Search code examples
amazon-ecspacker

KernelId for Packer EBS builder


Is there a way to set the Kernel ID to use with the Packer EBS builder?

I'm trying to build an AMI (Amazon Machine Image) for ECS (Elastic Container Service) with NVIDIA's drivers installed so that I can run GPU tasks within containers.

Here's my Packer file:

{
  "variables": {
    "aws_access_key": "",
    "aws_secret_key": "",
    "region": "us-west-2",

    "ami": "ami-62d35c02",
    "ami_arch": "x86_64",

    "nvidia_release": "367.57"
  },
  "builders": [
    {
      "type": "amazon-ebs",
      "access_key": "{{ user `aws_access_key` }}",
      "secret_key": "{{ user `aws_secret_key` }}",
      "region": "{{ user `region` }}",
      "source_ami": "{{ user `ami` }}",
      "instance_type": "g2.2xlarge",
      "ssh_username": "ec2-user",
      "ami_name": "ecs-machine-image",
      "user_data": "#cloud-config\nrepo_releasever: 2016.09"
    }
  ],
  "provisioners": [
    {
      "type": "shell",
      "inline": [
        "sudo yum update -y",
        "sudo yum groupinstall -y \"Development Tools\"",
        "sudo yum install -y kernel-devel-$(uname -r)",
        "cd /tmp",
        "curl -L -O http://us.download.nvidia.com/XFree86/Linux-{{ user `ami_arch` }}/{{ user `nvidia_release` }}/NVIDIA-Linux-{{ user `ami_arch` }}-{{ user `nvidia_release` }}.run",
        "chmod +x NVIDIA-Linux-{{ user `ami_arch` }}-{{ user `nvidia_release` }}.run",
        "echo `uname -a`",
        "sudo sh -c \"./NVIDIA-Linux-{{ user `ami_arch` }}-{{ user `nvidia_release` }}.run -silent\""
      ]
    }
  ]
}

This builds fine, but the line that echos the kernel version (i.e. uname -r) shows that the packer builder is running a machine with kernel 4.4.51-40.58. However, when I boot an instance via the AWS Console using this AMI, I see that the instance is running kernel 4.9.20-11.31, and it thus unable to find the kernel module nvidia, which if I run find is present within /lib/modules/4.4.51-40.58/....

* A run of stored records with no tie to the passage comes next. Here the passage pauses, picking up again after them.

Learned estimates of DFT results for possibly hypothetical materials.

Task: estimate the ML-DFT (r2SCAN) result for largely disordered Hf₃W in contact with amorphous Al₂O₃, with 7 O/nm² at the interface (remark: a learned potential made the glass).
Answer: ideal work of separation with unrelaxed surfaces 2.75 J/m²

Q: What does ML-DFT (r2SCAN) give for TcZr in contact with amorphous ZrO₂ (remark: a learned potential made the glass)?
A: The ideal work of separation with unrelaxed surfaces is 3.79 J/m².

Q: What does ML-DFT (r2SCAN) give for NbHf on amorphous ZrO2 with 4.5 O/nm² between them (remark: a learned potential made the glass)?
A: The ideal work of separation with unrelaxed surfaces is 3.75 J/m².

Q: What does ML-DFT (r2SCAN) give for crystalline Ru₃Al in contact with amorphous Al₂O₃ (remark: a learned potential made the glass)?
A: The ideal work of separation with unrelaxed surfaces is 1.62 J/m².

Q: What does ML-DFT (r2SCAN) give for Hf₃Sc in contact with amorphous ZrO₂, with 2 O/nm² at the interface (remark: a learned potential made the glass)?
A: The ideal work of separation with unrelaxed surfaces is 4.56 J/m².

Task: estimate the ML-DFT (r2SCAN) result for largely disordered CrMg in contact with amorphous Al₂O₃, with 7 O/nm² at the interface (remark: a learned potential made the glass).
Answer: ideal work of separation with unrelaxed surfaces 2.62 J/m²

Q: What does ML-DFT (r2SCAN) give for SrPb in contact with amorphous HfSiO₄ (remark: a learned potential made the glass)?
A: The ideal work of separation with unrelaxed surfaces is 1.72 J/m².

Q: What does ML-DFT (r2SCAN) give for crystalline W₃MoC₄ in contact with amorphous HfSiO₄, with 7 O/nm² at the interface (remark: a learned potential made the glass)?
A: The ideal work of separation with unrelaxed surfaces is 1.36 J/m².

Task: estimate the ML-DFT (r2SCAN) result for crystalline Ni₃ZrN₄ in contact with amorphous ZrO₂ (remark: a learned potential made the glass).
Answer: ideal work of separation with unrelaxed surfaces 2.07 J/m²

Task: estimate the ML-DFT (r2SCAN) result for crystalline Sc on amorphous Al2O3 with 4.5 O/nm² between them (remark: a learned potential made the glass).
Answer: ideal work of separation with unrelaxed surfaces 3.57 J/m²

Q: What does ML-DFT (r2SCAN) give for Zn₃Mg in contact with amorphous SiO₂ (remark: a learned potential made the glass)?
A: The ideal work of separation with unrelaxed surfaces is 0.79 J/m².

Q: What does ML-DFT (r2SCAN) give for crystalline Ta₃HfC₄ in contact with amorphous ZrO₂, with 7 O/nm² at the interface (remark: a learned potential made the glass)?
A: The ideal work of separation with unrelaxed surfaces is 2.95 J/m².

Q: What does ML-DFT (r2SCAN) give for Zr₃Sn in contact with amorphous SiO₂ (remark: a learned potential made the glass)?
A: The ideal work of separation with unrelaxed surfaces is 1.30 J/m².

Task: estimate the ML-DFT (r2SCAN) result for IrSb in contact with amorphous SiO₂ (remark: a learned potential made the glass).
Answer: ideal work of separation with unrelaxed surfaces 0.04 J/m²

Q: What does ML-DFT (r2SCAN) give for NbV in contact with amorphous SiO₂ (remark: a learned potential made the glass)?
A: The ideal work of separation with unrelaxed surfaces is 2.38 J/m².

Q: What does ML-DFT (r2SCAN) give for Sr₃Ca in contact with amorphous ZrO₂ (remark: a learned potential made the glass)?
A: The ideal work of separation with unrelaxed surfaces is 3.11 J/m².

Task: estimate the ML-DFT (r2SCAN) result for Mg₃Fe in contact with amorphous ZrO₂ (remark: a learned potential made the glass).
Answer: ideal work of separation with unrelaxed surfaces 1.87 J/m²

Q: What does ML-DFT (r2SCAN) give for OsAl in contact with amorphous HfO₂ (remark: a learned potential made the glass)?
A: The ideal work of separation with unrelaxed surfaces is 2.65 J/m².

Q: What does ML-DFT (r2SCAN) give for crystalline CdNb in contact with amorphous HfO₂, with 2 O/nm² at the interface (remark: a learned potential made the glass)?
A: The ideal work of separation with unrelaxed surfaces is 2.71 J/m².

Q: What does ML-DFT (r2SCAN) give for Sb₃Mg in contact with amorphous Al₂O₃ (remark: a learned potential made the glass)?
A: The ideal work of separation with unrelaxed surfaces is 1.15 J/m².

Task: estimate the ML-DFT (r2SCAN) result for Bi3Ba on amorphous Al2O3 (remark: a learned potential made the glass).
Answer: ideal work of separation with unrelaxed surfaces 1.07 J/m²

Task: estimate the ML-DFT (r2SCAN) result for Ni₃In in contact with amorphous HfO₂ (remark: a learned potential made the glass).
Answer: ideal work of separation with unrelaxed surfaces 1.00 J/m²

Task: estimate the ML-DFT (r2SCAN) result for Re3Pd on amorphous ZrO2 (remark: a learned potential made the glass).
Answer: ideal work of separation with unrelaxed surfaces 1.86 J/m²

Task: estimate the ML-DFT (r2SCAN) result for Zr3Os on amorphous HfO2 with 4.5 O/nm² between them (remark: a learned potential made the glass).
Answer: ideal work of separation with unrelaxed surfaces 3.67 J/m²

I tried having Packer stage the /boot/grub/menu.lst file with the following contents:

# created by imagebuilder
default=0
timeout=0
hiddenmenu

title Amazon Linux 2016.09 (4.4.51-40.58.amzn1.x86_64)
root (hd0,0)
kernel /boot/vmlinuz-4.4.51-40.58.amzn1.x86_64 root=LABEL=/ 
console=tty1 console=ttyS0
initrd /boot/initramfs-4.4.51-40.58.amzn1.x86_64.img

With this change, again I boot an instance, but it is then running 4.4.51-40.60, instead of 4.4.51-40.58, and there is a corresponding extra entry in menu.lst that I did not specify.

Is building kernel modules into a Packer EBS image as I am trying to do an anti-pattern, or am I missing something?


Solution

  • g2.2xlarge are HVM only and Kernel Id is only valid for PV instances.

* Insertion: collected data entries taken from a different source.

## In₀.₈₁₂₅Al₀.₁₈₇₅As₀.₁₈₇₅P₀.₈₁₂₅/InₓGa₁₋ₓP (x = 0.875) interface, (001) orientation, at the in-plane lattice constant of InP
ML-HSE06 + SOC results
remark: this method failed a lab check
conduction band offset ΔE_c (positive if lower in the first layer): -0.15 eV

## InAs/In₀.₈₇₅Ga₀.₁₂₅As₀.₄₃₇₅P₀.₅₆₂₅ interface, (001) orientation, at the in-plane lattice constant of InP
ML-HSE06 + SOC results
remark: this method failed a lab check
conduction band offset ΔE_c (positive if lower in the first layer): 0.29 eV

## In₀.₄₃₇₅Ga₀.₅₆₂₅As₀.₇₅Sb₀.₂₅/InₓAl₁₋ₓAs (x = 0.375) interface, (001) orientation, at the in-plane lattice constant of GaSb
ML-HSE06 + SOC results
remark: this method failed a lab check
conduction band offset ΔE_c (positive if lower in the first layer): 0.60 eV

## AlAs₁₋ₓSbₓ (x = 0.875)/AlₓGa₁₋ₓSb (x = 0.0625) interface, (110) orientation, at the in-plane lattice constant of GaSb
ML-HSE06 + SOC results
remark: this method failed a lab check
conduction band offset ΔE_c (positive if lower in the first layer): -0.39 eV

## GaAs₁₋ₓPₓ (x = 0.0625)/GaAs₁₋ₓPₓ (x = 0.375) interface, (001) orientation, at the in-plane lattice constant of GaP
ML-HSE06 + SOC results
remark: this method failed a lab check
conduction band offset ΔE_c (positive if lower in the first layer): 0.05 eV

## GaAs/GaSb interface, (001) orientation, at the in-plane lattice constant of In₀.₃₇₅Al₀.₆₂₅As
ML-HSE06 + SOC results
remark: this method failed a lab check
conduction band offset ΔE_c (positive if lower in the first layer): 0.55 eV

## GaAs/In0.375Al0.5Ga0.125As on GaAs(001)
ML-HSE06 + SOC results
remark: this method failed a lab check
conduction band offset ΔE_c (positive if lower in the first layer): 0.14 eV

## In₀.₁₈₇₅Ga₀.₈₁₂₅As₀.₀₆₂₅Sb₀.₉₃₇₅/In₀.₀₆₂₅Al₀.₉₃₇₅P₀.₀₆₂₅Sb₀.₉₃₇₅ interface, (110) orientation, at the in-plane lattice constant of InAs₀.₂₅P₀.₇₅
ML-HSE06 + SOC results
remark: this method failed a lab check
conduction band offset ΔE_c (positive if lower in the first layer): 0.14 eV

## Ge/Al₀.₁₈₇₅Ga₀.₈₁₂₅As₀.₆₂₅P₀.₃₇₅ interface, (110) orientation, at the in-plane lattice constant of Si₀.₅₆₂₅Ge₀.₄₃₇₅
ML-HSE06 + SOC results
remark: this method failed a lab check
conduction band offset ΔE_c (positive if lower in the first layer): 0.28 eV

## AlₓGa₁₋ₓSb (x = 0.9375)/AlₓGa₁₋ₓSb (x = 0.4375) interface, (001) orientation, at the in-plane lattice constant of GaSb
ML-HSE06 + SOC results
remark: this method failed a lab check
conduction band offset ΔE_c (positive if lower in the first layer): -0.07 eV

## In0.5Ga0.5P/Si0.875Sn0.125 on Si(001)
ML-HSE06 + SOC results
remark: this method failed a lab check
conduction band offset ΔE_c (positive if lower in the first layer): -0.39 eV

## Si/Al0.9375Ga0.0625As0.25P0.75 on GaAs(001)
ML-HSE06 + SOC results
remark: this method failed a lab check
conduction band offset ΔE_c (positive if lower in the first layer): 0.35 eV

## MgS0.75Te0.25/AlAs0.5625Sb0.4375 on InP(001)
ML-HSE06 + SOC results
remark: this method failed a lab check
conduction band offset ΔE_c (positive if lower in the first layer): -0.03 eV

## InₓGa₁₋ₓSb (x = 0.25)/InₓGa₁₋ₓSb (x = 0.0625) interface, (001) orientation, at the in-plane lattice constant of GaSb
ML-HSE06 + SOC results
remark: this method failed a lab check
conduction band offset ΔE_c (positive if lower in the first layer): 0.04 eV

## GaAs/Al0.75Ga0.25Sb on In0.125Al0.875Sb(001)
ML-HSE06 + SOC results
remark: this method failed a lab check
conduction band offset ΔE_c (positive if lower in the first layer): 1.34 eV

## InAs/GaAs interface, (001) orientation, at the in-plane lattice constant of AlAs
ML-HSE06 + SOC results
remark: this method failed a lab check
conduction band offset ΔE_c (positive if lower in the first layer): 0.58 eV

## AlAs₁₋ₓPₓ (x = 0.4375)/AlP interface, (001) orientation, at the in-plane lattice constant of GaAs
ML-HSE06 + SOC results
remark: this method failed a lab check
conduction band offset ΔE_c (positive if lower in the first layer): -0.23 eV

## Cd₀.₆₂₅Mg₀.₃₇₅S₀.₇₅Te₀.₂₅/InP interface, (110) orientation, at the in-plane lattice constant of InAs₀.₃₁₂₅P₀.₆₈₇₅
ML-HSE06 + SOC results
remark: this method failed a lab check
conduction band offset ΔE_c (positive if lower in the first layer): -0.21 eV

## AlAs₁₋ₓSbₓ (x = 0.5625)/In₀.₀₆₂₅Al₀.₁₈₇₅Ga₀.₇₅As₀.₈₇₅Sb₀.₁₂₅ interface, (001) orientation, at the in-plane lattice constant of GaAs
ML-HSE06 + SOC results
remark: this method failed a lab check
conduction band offset ΔE_c (positive if lower in the first layer): 0.07 eV

## Hg0.375Zn0.625S/In0.1875Al0.8125As0.4375P0.5625 on GaAs(001)
ML-HSE06 + SOC results
remark: this method failed a lab check
conduction band offset ΔE_c (positive if lower in the first layer): 0.68 eV

## GaAs₁₋ₓSbₓ (x = 0.1875)/ZnS₀.₇₅Se₀.₁₂₅Te₀.₁₂₅ interface, (001) orientation, at the in-plane lattice constant of GaAs
ML-HSE06 + SOC results
remark: this method failed a lab check
conduction band offset ΔE_c (positive if lower in the first layer): 0.17 eV

## Al0.25Ga0.75As0.875P0.125/In0.25Ga0.75As0.625P0.375 on GaAs(001)
ML-HSE06 + SOC results
remark: this method failed a lab check
conduction band offset ΔE_c (positive if lower in the first layer): -0.28 eV

## InₓGa₁₋ₓAs (x = 0.5625)/AlₓGa₁₋ₓSb (x = 0.25) interface, (001) orientation, at the in-plane lattice constant of InAs
ML-HSE06 + SOC results
remark: this method failed a lab check
conduction band offset ΔE_c (positive if lower in the first layer): 1.05 eV

## InₓAl₁₋ₓN (x = 0.3125)/ZnO interface, (101̄0) orientation, at the in-plane lattice constant of GaN
ML-HSE06 + SOC results
remark: this method failed a lab check
conduction band offset ΔE_c (positive if lower in the first layer): -0.20 eV

## Zn₀.₃₁₂₅Mg₀.₆₈₇₅S₀.₈₇₅Se₀.₁₂₅/Zn₀.₁₈₇₅Mg₀.₈₁₂₅S₀.₅₆₂₅Se₀.₄₃₇₅ interface, (001) orientation, at the in-plane lattice constant of Zn₀.₃₁₂₅Mg₀.₆₈₇₅Se
ML-HSE06 + SOC results
remark: this method failed a lab check
conduction band offset ΔE_c (positive if lower in the first layer): 0.02 eV

## In₀.₃₇₅Ga₀.₆₂₅As₀.₈₁₂₅P₀.₁₈₇₅/InₓGa₁₋ₓP (x = 0.375) interface, (001) orientation, at the in-plane lattice constant of GaAs₀.₈₁₂₅Sb₀.₁₈₇₅
ML-HSE06 + SOC results
remark: this method failed a lab check
conduction band offset ΔE_c (positive if lower in the first layer): 0.43 eV

## InₓAl₁₋ₓAs (x = 0.4375)/Hg₀.₄₃₇₅Zn₀.₅₆₂₅S₀.₁₂₅Te₀.₈₇₅ interface, (001) orientation, at the in-plane lattice constant of InP
ML-HSE06 + SOC results
remark: this method failed a lab check
conduction band offset ΔE_c (positive if lower in the first layer): -0.20 eV

## Sn/Si0.5625Ge0.3125Sn0.125 on Si0.25Ge0.75(001)
ML-HSE06 + SOC results
remark: this method failed a lab check
conduction band offset ΔE_c (positive if lower in the first layer): -0.15 eV

## GaAs₁₋ₓPₓ (x = 0.875)/ZnSe interface, (001) orientation, at the in-plane lattice constant of GaAs
ML-HSE06 + SOC results
remark: this method failed a lab check
conduction band offset ΔE_c (positive if lower in the first layer): 0.00 eV

## GaAs₁₋ₓSbₓ (x = 0.75)/In₀.₆₂₅Ga₀.₃₇₅As₀.₅Sb₀.₅ interface, (110) orientation, at the in-plane lattice constant of InAs
ML-HSE06 + SOC results
remark: this method failed a lab check
conduction band offset ΔE_c (positive if lower in the first layer): -0.18 eV

## Al0.75Ga0.25As0.25Sb0.75/Al0.125Ga0.875Sb on In0.125Al0.875Sb(001)
ML-HSE06 + SOC results
remark: this method failed a lab check
conduction band offset ΔE_c (positive if lower in the first layer): -0.28 eV

## Zn0.375Cd0.625S0.0625Se0.9375/AlAs0.5Sb0.5 on InP(001)
ML-HSE06 + SOC results
remark: this method failed a lab check
conduction band offset ΔE_c (positive if lower in the first layer): 0.89 eV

    Instead the problem is that you do:

    sudo yum update -y
    

    Which will install a new kernel which will be used on next boot. But then you install Nvidia drivers for the current running kernel.

    curl -L -O http://us.download.nvidia.com/XFree86/Linux-{{ user `ami_arch` }}/{{ user `nvidia_release` }}/NVIDIA-Linux-{{ user `ami_arch` }}-{{ user `nvidia_release` }}.run
    chmod +x NVIDIA-Linux-{{ user `ami_arch` }}-{{ user `nvidia_release` }}.run
    echo `uname -a`
    sudo sh -c "./NVIDIA-Linux-{{ user `ami_arch` }}-{{ user `nvidia_release` }}.run -silent"
    

    I expect it to work fine if you don't update the kernel, or if you explicitly build a module for the new kernel.